Being labelled is a horrible thing. Unfortunately it is the way of high school. Macy got the ‘dead dad’ title, at least it had the benefit of being alliterative. In high school I got the ‘divorced parents’ title. At the time, my parents were the first to do so in a country town and the label was heart wrenching. It just added a shin-kicking cherry to the top of a searing pain sundae.
The Face – “…the one with the sad look, accompanied by the cock of the head to the side and the softening of the chin”. Pity isn’t a fun.
What really struck a chord with me what her noting of Caroline’s sobbing during the funeral. That it didn’t feel right for Macy to cry as well. My grandfather passed when I was the same age as Macy and though I was grieving deeply, I felt people judging me because I didn’t cry freely at the funeral. There is so much stock place upon one’s reaction to death. More emphasis placed upon the expression of grief in the correct way, than the importance in just grieving.
Worse is the guilt she is experiencing over her father’s passing. Had she gotten up on that day after Christmas morning and jogged with him, he might not have died alone. Had she not been selfish, she may have been able to save him. I think this is normal self-incrimination for one left behind. Does Macy realise this? Nope.

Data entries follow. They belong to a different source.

Output of a DFT surrogate for real and hypothetical materials (not first-principles results)

With ML-r2SCAN+rVV10 with HSE06 band edges, we obtain for a fcc Pt(100) contact to olivine-type Ca₂GeO₄(101) (remark: this method failed a lab check) an electron barrier of 2.37 eV.
With ML-r2SCAN+rVV10 with HSE06 band edges, we obtain for a cubic MgAu(110) contact to orthorhombic SrCaGe(001) (remark: this method failed a lab check) an electron barrier of 0.60 eV.
Calculations on P-3m1 ZrTe2(0001) on Pnma BaCu2Se2(101) with ML-r2SCAN+rVV10 with HSE06 band edges (remark: this method failed a lab check) yield an electron barrier of 1.35 eV.
Calculations on an orthorhombic Ag₃Sn(100) contact to stannite Cu₂CdSnTe₄(101) with ML-r2SCAN+rVV10 with HSE06 band edges (remark: this method failed a lab check) yield an electron barrier of 0.19 eV.
With ML-r2SCAN+rVV10 with HSE06 band edges, we obtain for P4/mmm MnPt(001) on R-3m NaScO2(10-14) (remark: this method failed a lab check) an electron barrier of 1.83 eV.
With ML-r2SCAN+rVV10 with HSE06 band edges, we obtain for a tetragonal WSi₂(001) contact to GaSe(0001) [P6₃/mmc] (remark: this method failed a lab check) an electron barrier of 0.72 eV.
Calculations on a fcc Al(100) contact to rhombohedral RbErS₂(101̄4) with ML-r2SCAN+rVV10 with HSE06 band edges (remark: this method failed a lab check; 4f levels left out) yield an electron barrier of 0.91 eV.
With ML-r2SCAN+rVV10 with HSE06 band edges, we obtain for Fm-3m Cu(100) on Fm-3m CrN(100) (remark: this method failed a lab check) an electron barrier of 0.42 eV.
Calculations on Fm-3m Co(100) on C2/m Sb2AsS2(20-1) with ML-r2SCAN+rVV10 with HSE06 band edges (remark: this method failed a lab check) yield an electron barrier of 0.40 eV.
With ML-r2SCAN+rVV10 with HSE06 band edges, we obtain for an orthorhombic Y₃Ge₅(001) contact to orthorhombic Sb₂S₃(100) (remark: this method failed a lab check) an electron barrier of 0.46 eV.
With ML-r2SCAN+rVV10 with HSE06 band edges, we obtain for a CrB-type NiB(010) contact to rock-salt MgO(100) (remark: this method failed a lab check) an electron barrier of 3.89 eV.
Calculations on a TiSi₂(001) [Fddd] contact to perovskite LaRhO₃(001) with ML-r2SCAN+rVV10 with HSE06 band edges (remark: this method failed a lab check) yield an electron barrier of 0.80 eV.
Calculations on a C49 ZrSi₂(021) contact to triclinic HfZrO₄(110) [baddeleyite (110)], lattice match 3 with ML-r2SCAN+rVV10 with HSE06 band edges (remark: this method failed a lab check) yield an electron barrier of 1.35 eV.
Calculations on P6/mmm LaCu2(0001) on Pnma GeSe(100) with ML-r2SCAN+rVV10 with HSE06 band edges (remark: this method failed a lab check) yield an electron barrier of 0.38 eV.
With ML-r2SCAN+rVV10 with HSE06 band edges, we obtain for P63/mmc Pt2Si3(0001) on I-42d ZnCN2(100) (remark: this method failed a lab check) an electron barrier of 2.16 eV.
Calculations on Fm-3m TiC(100) on Pnma NdBO3(100) with ML-r2SCAN+rVV10 with HSE06 band edges (remark: this method failed a lab check; 4f levels left out) yield an electron barrier of 3.21 eV.
With ML-r2SCAN+rVV10 with HSE06 band edges, we obtain for I4/mcm Ta2Si(101) on Fm-3m SrO(100) (remark: this method failed a lab check) an electron barrier of 0.63 eV.
With ML-r2SCAN+rVV10 with HSE06 band edges, we obtain for I41md NbP(001) on Fm-3m RbBr(100) (remark: this method failed a lab check) an electron barrier of 0.48 eV.
With ML-r2SCAN+rVV10 with HSE06 band edges, we obtain for a rock-salt ThSe(100) contact to pyrochlore La₂Zr₂O₇(110) (remark: this method failed a lab check) an electron barrier of 0.91 eV.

I love that Sarah used the EZ Product delivery as a physical manifestation of Macy’s father in their house. Grief is obviously a heavy emotion drifting in mother and daughter’s lives but the presence of the box was a fantastic addition. Macy’s father love of the innovation, the promise of these mystery items allowed the readers to clearly imagine his contagious enthusiasm. The loss of his presence in her wife’s and daughters’ lives was always going to leave a giant, gaping hole. Not only were these products a representation of his continuing presence in their lives after death but it also symbolised the passage of time with its holiday deliveries. Keeping the box of products, despite her mother’s rampant organising, was a method by which Macy was holding onto her father still. Not only holding onto her father but perhaps her grief and guilt too?
The IOU for a Christmas gift would have angered me had I received that as a present but I suspected upon my first reading that the gift would raise it’s head when he broke through the grief and numbness. I love that Macy’s a daddy’s girl, I unfortunately never have had that bond with my father. I think it’s great that the orange mac and cheese mix is mentioned as blissful as I completely agree. No wonder she misses him so greatly when by all appearances her mother has disappeared into a fog of house selling and organisation.
A Note from Adele
Apologies for the delay in updates. I was struck down by food poisoning which was an awful experience, especially over Christmas. Had I physically been able to type, you can betcha bottom dollar that I would have finished chapter one already.